Dannielle Bowman
Vision (Bump’n’Curl)
Vision (Bump’n’Curl) by Dannielle Bowman is from a series of photographs titled What Had Happened. The series blends a major historical event with small, personal images. The photographs retain fragments of the artist’s own heritage and investigate the concept of home, while gaining inspiration from the Great Migration, a movement in which African Americans from the South (including Bowman’s grandparents) moved to the North, and also the American West from 1916-1970.
In making this series, Bowman returned to where she grew up in the Baldwin Hills, Inglewood, and Crenshaw neighborhoods of Los Angeles, CA. Diving into her family history to ask questions about the role location and landscape play in personal evolution, Bowman began photographing her family members’ homes in Los Angeles. She then quickly broadened her scope, documenting numerous homes around the country and even going through her own archives, finding a strong need to chronicle Black American histories that have mostly gone unrecorded.
Vision (Bump’n’Curl) depicts a woman in her garden, standing with her back to the camera, regarding her tomato plants. The intense sunlights reflects off of the woman’s striking hairdo (referred to as a bump’n’curl), her glamorous outfit, and the slanted lattice behind her. In particular the woman’s hair reminded the artist of the many generations of women in her own family, as well as many other older Black women for whom this particular hairstyle is a significant intergenerational cultural marker and repository of memory.

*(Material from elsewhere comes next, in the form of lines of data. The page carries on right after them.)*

Computed values

We ran DFT-r2SCAN on Y₁₀PN in P2/m (+3% biaxial strain in the (001) plane) and found that its longest Y bond length in the first coordination shell is 3.915 Å and its strain along the (001) plane normal is -1.325 %.
We ran r2SCAN+D3(BJ)-ATM on Ca5NbO6 in C2/m (remark: doubtful: a missing or small moment may come from starting with too little spin, or none) and found that its density of states within about 0.4 eV of the Fermi energy is 0.502 states/eV per atom.
When HfNb₃Ta₄Ge₄ in Amm2 is calculated with DFT-PBEsol (remark: doubtful: the cell and its end members may not have kept one structure), the ΔE_mix vs. I4/mmm HfTaGe and I4/mmm NbTaGe is -5.205 meV atom⁻¹.
We ran DFT-PBEsol on Mg₃Zn₃SnO₈ in C2/m and found that its average volume per atom is 10.5 A^3/atom.
We ran AM05 on BaCu₂GeS₄ in P3₁21 (at 2 GPa) and found that its theoretical E_gap is 1.20 eV. Measurements on BaCu2GeS4 (P3121) at ambient pressure find a band gap of 2.47 eV (powder).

Working in photography, Dannielle Bowman’s photographs are multilayered, pushing a more nuanced understanding of American history and culture across various physical locations and time periods. Bowman’s photographs often consider the passage of time and memories of home—or, more specifically, the homes one creates along the way in search for better places to thrive. Working mostly in black and white, her images recall the events, objects, and sites that mold Black culture and history in order to explore themes of displacement, family, and home. Noting that she is interested in producing images that are considered “too Black”, the interplay between light and shadow, their formal properties, and metaphorical implications are also recurrent preoccupations across Bowman’s work.